An illustration picture shows the log-on screen for the website Facebook in Munich
An illustration picture shows the log-on screen for the website Facebook in Munich

VIENNA (Reuters) - Social media network Facebook has promised to release more information about the data it collects from millions of users, an Austrian group lobbying for respect of privacy laws said on Tuesday.

Facebook had agreed in December to overhaul privacy protection for more than half a billion users outside North America after a three-month Irish investigation found that its privacy policies were overly complex and lacked transparency.

At a six-hour meeting in Vienna on Monday with the europe-v-facebook.org group, Facebook officials pledged more openness, a spokesman for the activists told reporters.

"We have a fixed commitment that we will finally know what Facebook stores in the background, that means a list of all categories of data that are clicked on by users," Max Schrems said.

The group led by Schrems, a law student in Vienna, has filed 22 complaints against Facebook that centre on allegations the network gathers personal data that users had not authorized or thought they had deleted.

They have become the foremost European critics of Facebook privacy standards.

A Facebook spokeswoman declined to comment on Schrem's specific points, but released a statement citing "a very constructive meeting" with him and a colleague.
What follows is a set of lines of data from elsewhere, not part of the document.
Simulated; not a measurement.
{"formula": "Ca5P8", "space_group": "C2/m", "property": "point defect", "of": {"defect": "P vacancy", "site": ["P", "4i", 0.4475, 0, 0.3366]}, "method": {"name": "DD-RSH-CAM supercell at one k-point, with the atoms held where r²SCAN left them after a search in PBEsol, and corrected for its size", "program": "VASP 6.6.1, with our DFT code for the band gap and the permittivities, and pydefect 0.10.1 for the correction", "known_error": "This sort of defect wasn't checked systematically, but donors' levels deeper than 0.1 eV were 0.4 eV from measured ones on average, and anion vacancies' 0.2 eV."}, "notes": ["VASP then ran DD-RSH-CAM on four of the defect's structures and on the perfect cell, with the atoms held. Those are the states that were stable in r²SCAN or might become so, and the hybrid hasn't tested any other charge. The valence-band top is the perfect cell's highest level, moved by r²SCAN's step from its k-point to the true top, and the gap of 2.0 eV is DD-RSH-CAM's by our DFT code. DD-RSH-CAM's share of exact exchange falls from 100% at short range to 12% at long range, which is the inverse of the crystal's electronic permittivity, and is half way between at 0.4 Å.", "A shallow level's depth isn't the hybrid's own, since the model takes its mass and permittivity from the study in r²SCAN.", "The remaining notes are on the crystal's structure and ground state.", "The gap in r²SCAN is typically 20 to 30% too narrow, by our tests."], "values": {"host_band_gap_eV": 1.98, "stable_charges": [1, 0], "transition_levels": [{"charges": "+1/0", "above_valence_band_eV": 1.95, "below_conduction_band_eV": 0.03, "kind": "shallow donor"}]}, "structure": {"cell": {"a": 6.911, "b": 11.901, "c": 7.487, "beta": 108.2}, "sites": [["Ca", "2a", 0, 0, 0], ["Ca", "4g", 0, 0.325, 0], ["Ca", "4h", 0, 0.1654, 0.5], ["P", "4i", 0.2784, 0, 0.7422], ["P", "4i", 0.4475, 0, 0.3366], ["P", "8j", 0.2315, 0.3476, 0.7401]], "relaxed_in": "r²SCAN", "starting_structure": "a calculated one from the Materials Project"}, "ground_state": {"method": "r²SCAN", "program": "our DFT code", "energy_above_hull_meV_per_atom": 0, "magnetic_order": "none"}, "notes_on_the_results": {"notes": ["Charges from +3 to −1 were calculated, in a supercell of 52 atoms whose images lie 10.9 Å apart. There, at one mean-value k-point, away from Γ, VASP relaxed 18 defect structures with PBEsol, and then, with r²SCAN, the best at each charge that the defect held. A relaxation stops, often at its first step in the second functional, once it is predicted to gain under 4 meV more in the first or 8 meV in the second, and that gain is counted. One that runs out of steps may have up to 50 meV left. The size correction (after Kumagai and Oba) uses a static permittivity of 13.9 to 18.7 by axis. Of three sites it is on the one that is lowest at a charge of +1, by 0.01 and 0.31 eV in PBEsol. Its other charges were started only there, and on another site its levels may differ.", "As the Fermi level rises through the gap, the defect's charge goes from +1 to 0. (+1/0) is shallow: no deeper state of its electron was found, and a hydrogen-like model with a calculated band mass of 0.5 free-electron masses binds it by roughly 0.028 eV. No negative state was found to be stable in the gap (though the crossing (+1/−1) lies only 0.08 eV inside the conduction band).", "Counting from the valence-band top, the study from r²SCAN's energies, in HSE06's gap of 1.9 eV, has (+1/0) shallow, about 0.028 eV from the conduction-band bottom by a hydrogen-like model.", "At a charge of +1, one P atom nearby moves 2.0 Å, into the empty site (so that the vacancy is then on that atom's site), and then has 3 P at 2.18 to 2.31 Å.", "In DD-RSH-CAM some of the charge is in a band at a charge of 0, so that state is left out.", "These further numbers aren't settled. A state at a charge of 0 isn't counted, since some of the charge is in a band. If it is counted, then by DD-RSH-CAM's own states, at +2, +1, 0 and −1, (+1/0) lies 0.15 eV inside the conduction band. The energy of so spread an electron depends on the cell. At its one k-point, the perfect crystal's lowest empty level lies 0.47 eV above the conduction-band bottom, and the electron gains up to 0.21 eV by exchange with itself.", "At a charge of +1 the vacancy has moved from the site that is named to a neighbouring one, which may be of another kind. Only the nearest neighbours are listed, so longer bonds may be left out."]}, "run_times": {"this_property": ["Our DFT code, r²SCAN DFPT permittivity and Born charges with their ground state (13 atoms, 84 k-points, further k-points of its own for the field's response): 34 s on 16 vCPUs (Intel Xeon).", "Our DFT code, RPA@r²SCAN dielectric matrix at one q-point with its ground state (13 atoms, 3 k-points, 1,220 empty bands, 150 eV screening cutoff): 42 s on 16 vCPUs (Intel Xeon).", "Our DFT code, DD-RSH-CAM single point (13 atoms, 63 k-points): 2.7 min on 16 vCPUs (Intel Xeon).", "Our DFT code, DD-RSH-CAM's screened stand-in single point with band energies (13 atoms, 63 k-points, bands at 5 k-points): 3.2 min on 16 vCPUs (AMD EPYC).", "Our DFT code, r²SCAN single point (13 atoms, 32 k-points): 10 s on 4 vCPUs (AMD EPYC).", "Our DFT code, HSE06 single point with band energies (13 atoms, 63 k-points, bands at 5 k-points): 3.4 min on 16 vCPUs (AMD EPYC).", "Our DFT code, r²SCAN single point with band energies (13 atoms, 63 k-points, bands at 4 k-points): 10 s on 4 vCPUs (AMD EPYC).", "Our DFT code, r²SCAN DFPT Γ-point phonons, permittivity and Born charges with their ground state (13 atoms, 84 k-points, further k-points of its own for the field's response): 61 s on 16 vCPUs (AMD EPYC).", "pydefect, finite-size charge corrections, 22 runs: 1 to 3 s each on 4 vCPUs (AMD EPYC), summing to 53 s.", "Its runs, timed or not, include those on the perfect crystal, and the semilocal search for the defect's structures."]}}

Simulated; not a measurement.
{"formula": "HfZr6Al", "space_group": "P4/mmm", "property": "relaxed structure and formation energy", "method": {"name": "r²SCAN", "program": "dft", "known_error": "On alloys and other crystals with few anions or none in our tests, it missed measured formation enthalpies by 0.05 eV per atom and volumes by 1.5% on average. Its competing phases and elements may have used any of our builds. Put on one zero, their energies agreed within 0.13 meV per atom in nine of ten, but about one magnetic run in fifty ended in another state."}, "notes": ["A learned potential took the relaxation's first steps, and DFT finished it. No distortion of lower symmetry was looked for, except any that an order of spins or orbitals brings, so the crystal may be unstable against one.", "The values with spin–orbit coupling rest on a further run, with no atom moved. All the others leave it out.", "The hull is built from a list of measured and predicted phases of these elements, in the same method. Most of those were relaxed by a learned potential and then loosely by DFT, which in a few left the potential's cell as it was.", "In our tests the cohesive energies of 22 transition metals missed by 0.4 eV per atom on average, and a compound carries its elements' errors in proportion.", "The states at the Fermi level are averaged over about 0.1 eV.", "A label such as Zr1 counts that element's sites, in the structure's order.", "The formation energy is relative to hcp Hf, ω-Zr (lower in r²SCAN than its usual form) and fcc Al.", "Our list of phases has no other structure of this formula, so none was compared."], "structure": {"cell": {"a": 6.435, "c": 4.271}, "sites": [["Hf", "1a", 0, 0, 0], ["Zr", "2f", 0, 0.5, 0], ["Zr", "4k", 0.2559, 0.2559, 0.5], ["Al", "1c", 0.5, 0.5, 0]], "relaxed_in": "r²SCAN", "before_relaxation": {"source": "a calculated one from the Alexandria database", "space_group": "P4/mmm", "cell": {"a": 6.448, "c": 4.251}, "sites": [["Hf", "1a", 0, 0, 0], ["Zr", "2f", 0, 0.5, 0], ["Zr", "4k", 0.2565, 0.2565, 0.5], ["Al", "1c", 0.5, 0.5, 0]]}}, "values": {"formation_energy_eV_per_atom": -0.101, "energy_above_hull_meV_per_atom": 65, "cohesive_energy_eV_per_atom": 5.61, "band_gap_eV": 0.0, "states_at_fermi_level_per_eV_per_atom": 1.18, "unenhanced_sommerfeld_coefficient_mJ_per_K2_per_mol_of_atoms": 2.78, "density_g_per_cm3": 7.07, "volume_Å3_per_atom": 22.1, "magnetic_order": "none", "formation_energy_with_spin_orbit_eV_per_atom": -0.103, "band_gap_with_spin_orbit_eV": 0.0, "states_at_fermi_level_with_spin_orbit_per_eV_per_atom": 1.17, "dimensions_of_bonding": 3, "is_polar": false, "nearest_neighbours_Å": {"Zr–Al": 3.08, "Zr–Zr": 3.12, "Hf–Zr": 3.16}, "neighbours": {"Hf": "12 Zr (8 at 3.16 and 4 at 3.22 Å) [cuboctahedron]", "Zr1": "8 Zr at 3.12 Å, 2 Hf at 3.22 Å and 2 Al at 3.22 Å [cuboctahedron]", "Zr2": "2 Al at 3.08 Å, 8 Zr (4 at 3.12, 2 at 3.14 and 2 at 3.29 Å) and 2 Hf at 3.16 Å [cuboctahedron]", "Al": "12 Zr (8 at 3.08 and 4 at 3.22 Å) [cuboctahedron]"}, "lowest_mixture_of_other_formulas": [{"formula": "Zr3Al", "space_group": "Pm-3m", "share_of_atoms": 0.5, "formation_energy_eV_per_atom": -0.309, "structure_is_from": "the Materials Project"}, {"formula": "HfZr2", "space_group": "P6/mmm", "share_of_atoms": 0.375, "formation_energy_eV_per_atom": -0.03, "structure_is_from": "OQMD"}, {"formula": "Zr", "share_of_atoms": 0.125}], "energy_above_that_mixture_meV_per_atom": 65}, "notes_on_the_results": {"notes": ["No lower state came from starting with parallel or opposed spins."]}, "run_times": {"relaxation_and_ground_state": ["The learned potential PET-MAD, first guess at the structure, which DFT may not use (8 atoms): 10 s on 4 vCPUs (Intel Xeon).", "r²SCAN single point, 17 runs: from 6 s (8 atoms, 200 k-points, light settings) to 32 s (16 atoms, 100 k-points, spin-polarised, light settings) on 4 vCPUs (AMD EPYC), summing to 4.6 min.", "r²SCAN single point, 2 runs (16 atoms, spin-polarised, light settings): 13 s (90 k-points) and 13 s (96 k-points) on 16 vCPUs (AMD EPYC).", "r²SCAN relaxation (8 atoms, 192 k-points, 5 steps): 24 s on 4 vCPUs (AMD EPYC).", "r²SCAN single point with band energies (8 atoms, 250 k-points, bands at 138 k-points): 18 s on 4 vCPUs (AMD EPYC).", "r²SCAN single point with density of states (8 atoms, 175 k-points, 1,400-point k-mesh for the density of states): 14 s on 4 vCPUs (AMD EPYC).", "r²SCAN+SOC single point with density of states (8 atoms, 175 k-points, 1,400-point k-mesh for the density of states): 23 s on 16 vCPUs (AMD EPYC).", "Together these used 36 vCPU-minutes."]}}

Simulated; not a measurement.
{"formula": "La4Co2Rh", "space_group": "I-42d", "property": "relaxed structure and formation energy", "method": {"name": "r²SCAN", "program": "dft", "known_error": "On alloys and other crystals with few anions or none in our tests, it missed measured formation enthalpies by 0.05 eV per atom and volumes by 1.5% on average. Its competing phases and elements may have used any of our builds. Put on one zero, their energies agreed within 0.13 meV per atom in nine of ten, but about one magnetic run in fifty ended in another state."}, "notes": ["A learned potential took the relaxation's first steps, and DFT finished it. No distortion of lower symmetry was looked for, except any that an order of spins or orbitals brings, so the crystal may be unstable against one.", "The hull is built from a list of measured and predicted phases of these elements, in the same method. Most of those were relaxed by a learned potential and then loosely by DFT, which in a few left the potential's cell as it was.", "In our tests the cohesive energies of 22 transition metals missed by 0.4 eV per atom on average, and a compound carries its elements' errors in proportion.", "The states at the Fermi level are averaged over about 0.1 eV.", "The formation energy is relative to double hcp La, ferromagnetic fcc Co (lower in r²SCAN than its usual form) and fcc Rh.", "Our list of phases has no other structure of this formula, so none was compared.", "r²SCAN puts the magnetic metals Cr, Fe and Co too low in energy beside many of their compounds, so one that has been made can seem unstable, most of all where that element is among its competing phases. In our tests, the formation energies of CoSb, Co₂P, Zr₂Co, HfCo₂, FeGe, FeSi and Cr₃Si lay about 0.1 to 0.2 eV per atom above measured ones, but those of Pt's alloys with Cr or Fe (CrPt₃, FePt, FePt₃ and Fe₃Pt) lay about as far below."], "structure": {"cell": {"a": 8.904, "c": 8.65}, "sites": [["La", "16e", 0.0505, 0.1955, 0.328], ["Co", "8d", 0.3792, 0.25, 0.125], ["Rh", "4a", 0, 0, 0]], "relaxed_in": "r²SCAN", "before_relaxation": {"source": "a calculated one from the Alexandria database", "space_group": "I-42d", "cell": {"a": 8.903, "c": 8.729}, "sites": [["La", "16e", 0.0535, 0.1921, 0.3239], ["Co", "8d", 0.3793, 0.25, 0.125], ["Rh", "4a", 0, 0, 0]]}}, "values": {"formation_energy_eV_per_atom": -0.14, "energy_above_hull_meV_per_atom": 166, "cohesive_energy_eV_per_atom": 4.51, "band_gap_eV": 0.0, "states_at_fermi_level_per_eV_per_atom": 0.82, "unenhanced_sommerfeld_coefficient_mJ_per_K2_per_mol_of_atoms": 1.93, "density_g_per_cm3": 7.52, "volume_Å3_per_atom": 24.49, "magnetic_order": "none", "dimensions_of_bonding": 3, "is_polar": false, "nearest_neighbours_Å": {"La–Co": 2.69, "La–Rh": 2.83}, "neighbours": {"La": "4 Co (2 at 2.69 to 2.79 and 2 at 3.35 to 3.45 Å), 2 Rh at 2.83 and 3.36 Å and 7 La at 3.60 to 3.91 Å", "Co": "8 La (4 at 2.69 to 2.79 and 4 at 3.35 to 3.45 Å)", "Rh": "8 La (4 at 2.83 and 4 at 3.36 Å)"}, "lowest_mixture_of_other_formulas": [{"formula": "La7Rh3", "space_group": "P6_3mc", "share_of_atoms": 0.476, "formation_energy_eV_per_atom": -0.572, "structure_is_from": "the Materials Project"}, {"formula": "LaCo", "space_group": "P6_3/mmc", "share_of_atoms": 0.429, "formation_energy_eV_per_atom": -0.07, "structure_is_from": "our own calculations"}, {"formula": "LaCo3", "space_group": "R-3m", "share_of_atoms": 0.095, "formation_energy_eV_per_atom": -0.036, "structure_is_from": "Alexandria"}], "energy_above_that_mixture_meV_per_atom": 166}, "notes_on_the_results": {"notes": ["No lower state came from starting with parallel or opposed spins."]}, "run_times": {"relaxation_and_ground_state": ["The learned potential PET-OMat, first guess at the structure, which DFT may not use (14 atoms): 8 s on 4 vCPUs (AMD EPYC).", "r²SCAN single point, 7 runs (14 atoms): from 19 s (5×5×5 k-mesh, light settings) to 63 s (5×5×5 k-mesh, spin-polarised, light settings) on 4 vCPUs (Intel Xeon), summing to 5.2 min.", "r²SCAN single point, 5 runs (spin-polarised, light settings): from 15 s (14 atoms, 5×5×5 k-mesh) to 1.9 min (28 atoms, 48 k-points) on 16 vCPUs, summing to 5.6 min.", "r²SCAN relaxation (14 atoms, 5×5×5 k-mesh, 5 steps): 35 s on 16 vCPUs (Intel Xeon).", "r²SCAN single point with band energies (14 atoms, 5×5×5 k-mesh, bands at 95 k-points): 53 s on 16 vCPUs (Intel Xeon).", "Together these used 2.2 vCPU-hours."]}}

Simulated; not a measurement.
{"formula": "Sc2ZrPt", "space_group": "Cmcm", "property": "relaxed structure and formation energy", "method": {"name": "r²SCAN", "program": "dft", "known_error": "On alloys and other crystals with few anions or none in our tests, it missed measured formation enthalpies by 0.05 eV per atom and volumes by 1.5% on average. Its competing phases and elements may have used any of our builds. Put on one zero, their energies agreed within 0.13 meV per atom in nine of ten, but about one magnetic run in fifty ended in another state."}, "notes": ["A learned potential took the relaxation's first steps, and DFT finished it. No distortion of lower symmetry was looked for, except any that an order of spins or orbitals brings, so the crystal may be unstable against one.", "The values with spin–orbit coupling rest on a further run, with no atom moved and the spins started along c. All the others leave it out.", "The hull is built from a list of measured and predicted phases of these elements, in the same method. Most of those were relaxed by a learned potential and then loosely by DFT, which in a few left the potential's cell as it was.", "In our tests the cohesive energies of 22 transition metals missed by 0.4 eV per atom on average, and a compound carries its elements' errors in proportion.", "The states at the Fermi level are averaged over about 0.1 eV.", "The formation energy is relative to hcp Sc (ferromagnetic in r²SCAN, unlike the real metal; the moments lower that metal by about 40 meV per Sc atom), ω-Zr (lower in r²SCAN than its usual form) and fcc Pt.", "Our list of phases has no other structure of this formula, so none was compared."], "caution": "Some of these results are doubtful; see the notes after them.", "structure": {"cell": {"a": 3.428, "b": 11.435, "c": 8.781}, "sites": [["Sc", "8f", 0, 0.1326, 0.0622], ["Zr", "4c", 0, 0.4404, 0.25], ["Pt", "4c", 0, 0.7478, 0.25]], "relaxed_in": "r²SCAN", "before_relaxation": {"source": "a calculated one from the Alexandria database", "space_group": "Cmcm", "cell": {"a": 3.389, "b": 11.548, "c": 8.707}, "sites": [["Sc", "8f", 0, 0.1313, 0.0568], ["Zr", "4c", 0, 0.4458, 0.25], ["Pt", "4c", 0, 0.7444, 0.25]]}}, "values": {"formation_energy_eV_per_atom": -0.676, "energy_above_hull_meV_per_atom": 110, "cohesive_energy_eV_per_atom": 5.53, "band_gap_eV": 0.0, "states_at_fermi_level_per_eV_per_atom": 1.15, "unenhanced_sommerfeld_coefficient_mJ_per_K2_per_mol_of_atoms": 2.7, "density_g_per_cm3": 7.26, "volume_Å3_per_atom": 21.51, "magnetic_order": "ferromagnetic", "kind_of_order_is_decided_in_this_method": false, "net_moment_μB_per_formula_unit": 0.47, "formation_energy_with_spin_orbit_eV_per_atom": -0.674, "band_gap_with_spin_orbit_eV": 0.0, "states_at_fermi_level_with_spin_orbit_per_eV_per_atom": 1.17, "dimensions_of_bonding": 3, "is_polar": false, "nearest_neighbours_Å": {"Sc–Pt": 2.72, "Zr–Pt": 2.79}, "neighbours": {"Sc": "3 Pt (2 at 2.72 and 1 at 3.06 Å, the nearest two 78° apart), 6 Sc at 3.22 to 3.43 Å and 4 Zr (2 at 3.24 and 2 at 3.34 Å)", "Zr": "2 Pt at 2.79 Å (76° apart), 8 Sc (4 at 3.24 and 4 at 3.34 Å) and 2 Zr at 3.43 Å", "Pt": "6 Sc (4 at 2.72 and 2 at 3.06 Å) and 2 Zr at 2.79 Å"}, "shortest_distances_of_other_pairs_Å": {"Pt–Pt": 3.43}, "lowest_mixture_of_other_formulas": [{"formula": "Sc2Pt", "space_group": "Pnma", "share_of_atoms": 0.75, "formation_energy_eV_per_atom": -1.047, "structure_is_from": "the Materials Project"}, {"formula": "Zr", "share_of_atoms": 0.25}], "energy_above_that_mixture_meV_per_atom": 110}, "notes_on_the_results": {"notes": ["The magnetic order is undecided, since the lowest states are too close to rank with confidence. DFT often gives a metal weak moments that the real one lacks, so this one's may not be real."]}, "run_times": {"relaxation_and_ground_state": ["The learned potential PET-MAD, first guess at the structure, which DFT may not use (8 atoms): 13 s on 4 vCPUs (AMD EPYC).", "r²SCAN single point, 12 runs (8 atoms): from 13 s (180 k-points, light settings) to 3.1 min (180 k-points, spin-polarised, light settings) on 4 vCPUs (Intel Xeon), summing to 13 min.", "r²SCAN single point (8 atoms, 576 k-points, spin-polarised): 30 s on 16 vCPUs (Intel Xeon).", "r²SCAN relaxation (8 atoms, 288 k-points, spin-polarised, 6 steps): 17 s on 16 vCPUs (AMD EPYC).", "r²SCAN single point with band energies (8 atoms, 576 k-points, bands at 242 k-points, spin-polarised): 45 s on 16 vCPUs (Intel Xeon).", "r²SCAN single point with density of states (8 atoms, 108 k-points, 864-point k-mesh for the density of states, spin-polarised): 9 s on 16 vCPUs (AMD EPYC).", "r²SCAN+SOC single point with density of states (8 atoms, 108 k-points, 864-point k-mesh for the density of states): 63 s on 16 vCPUs (Intel Xeon).", "Together these used 98 vCPU-minutes."]}}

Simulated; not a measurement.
{"formula": "Y2(CN2)3", "space_group": "C2/m", "property": "point defect", "of": {"defect": "La on Y's site"}, "method": {"name": "HSE06 supercell at one k-point, with the atoms held where r²SCAN left them after a search in PBEsol, and corrected for its size", "program": "VASP 6.6.1, with our DFT code for the band gap and the permittivities, and pydefect 0.10.1 for the correction", "known_error": "This sort of defect wasn't checked systematically, but donors' levels deeper than 0.1 eV were 0.3 eV from measured ones on average, and anion vacancies' 0.5 eV."}, "notes": ["Charges from +2 to −2 were calculated, in a supercell of 66 atoms whose images lie 10.1 Å apart. There, at one mean-value k-point, away from Γ, VASP relaxed twelve defect structures with PBEsol, and then, with r²SCAN, the best at each charge that the defect held. A relaxation stops, often at its first step in the second functional, once it is predicted to gain under 4 meV more in the first or 8 meV in the second, and that gain is counted. One that runs out of steps may have up to 50 meV left. The size correction (after Kumagai and Oba) uses a static permittivity of 7.9 to 15.9 by axis.", "An electron that might trap itself beside it wasn't sought.", "The remaining notes are on the crystal's structure and ground state.", "The gap in r²SCAN is typically 20 to 30% too narrow, by our tests."], "caution": "Some of these results are doubtful; see the notes after them.", "structure": {"cell": {"a": 14.299, "b": 3.779, "c": 5.22, "beta": 95.95}, "sites": [["Y", "4i", 0.1342, 0, 0.5704], ["C", "2a", 0, 0, 0], ["C", "4i", 0.3284, 0, 0.9057], ["N", "4i", 0.0118, 0, 0.2354], ["N", "4i", 0.31, 0, 0.6682], ["N", "4i", 0.3434, 0, 0.1377]], "relaxed_in": "r²SCAN", "starting_structure": "a calculated one from the Materials Cloud three-dimensional crystals database, as copied in the data set Massive Atomic Diversity"}, "values": {"stable_charges": null, "transition_levels": null}, "ground_state": {"method": "r²SCAN", "program": "our DFT code", "energy_above_hull_meV_per_atom": 0, "magnetic_order": "none"}, "notes_on_the_results": {"notes": ["VASP then ran HSE06 on two of the defect's structures and on the perfect cell, with the atoms held. Those are the states that were stable in r²SCAN or might become so, and the hybrid hasn't tested any other charge. The valence-band top is the perfect cell's highest level, moved by r²SCAN's step from its k-point to the true top, and the gap of 3.6 eV is HSE06's by our DFT code.", "Its levels in HSE06 aren't settled, since the study in r²SCAN, with self-interaction taken out, traps a hole on it, and the hybrid binds it less than that study does, and by under 0.6 eV if at all, on a structure from that study.", "Counting from the valence-band top, the study from r²SCAN's energies, in the same gap, has (+1/0) at 0.37 eV. That study's energy at a charge of +1 isn't plain r²SCAN's, whose self-interaction tends to spread a carrier. The trapped hole's energy is taken from its orbital, as calculated in the same structure without that carrier. Not all of that study's levels are settled.", "These further numbers aren't settled. A state at a charge of +1 isn't counted, since some of the charge is in a band. If it is counted, then by HSE06's own states, at +1 and 0, (+1/0) lies 0.06 eV above the valence-band top. The energy of so spread a hole depends on the cell. At its one k-point, the perfect crystal's highest filled level lies 0.10 eV below the valence-band top, and the hole gains up to 0.16 eV by exchange with itself."]}, "run_times": {"this_property": ["Our DFT code, r²SCAN single point (11 atoms, 72 k-points): 6 s on 4 vCPUs (Intel Xeon).", "Our DFT code, HSE06 single point with band energies (11 atoms, 72 k-points, bands at 3 k-points): 37 s on 16 vCPUs (AMD EPYC).", "Our DFT code, r²SCAN single point with band energies (11 atoms, 162 k-points, bands at 4 k-points): 8 s on 4 vCPUs (AMD EPYC).", "Our DFT code, r²SCAN DFPT Γ-point phonons, permittivity and Born charges with their ground state (11 atoms, 135 k-points, further k-points of its own for the field's response): 19 s on 16 vCPUs (AMD EPYC).", "pydefect, finite-size charge corrections, 16 runs: 2 to 3 s each on 4 vCPUs, summing to 37 s.", "Its runs, timed or not, include those on the perfect crystal, and the semilocal search for the defect's structures."]}}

"Facebook is committed to resolving the complaints it has received through the Office of the Irish Data Protection Commissioner and this meeting is a helpful part of that process," it said.

It had already started an "extensive program of privacy improvements," it added.

Facebook unveiled plans last week for the biggest-ever Internet IPO, expected to value the company at up to $100 billion.

But tougher privacy regulation is a key risk for the world's most popular social network, which made $3.71 billion in revenue last year from advertising aimed at its 845 million users.

U.S. regulators are already cracking down on Web giants they view as compromising user privacy to attract advertisers.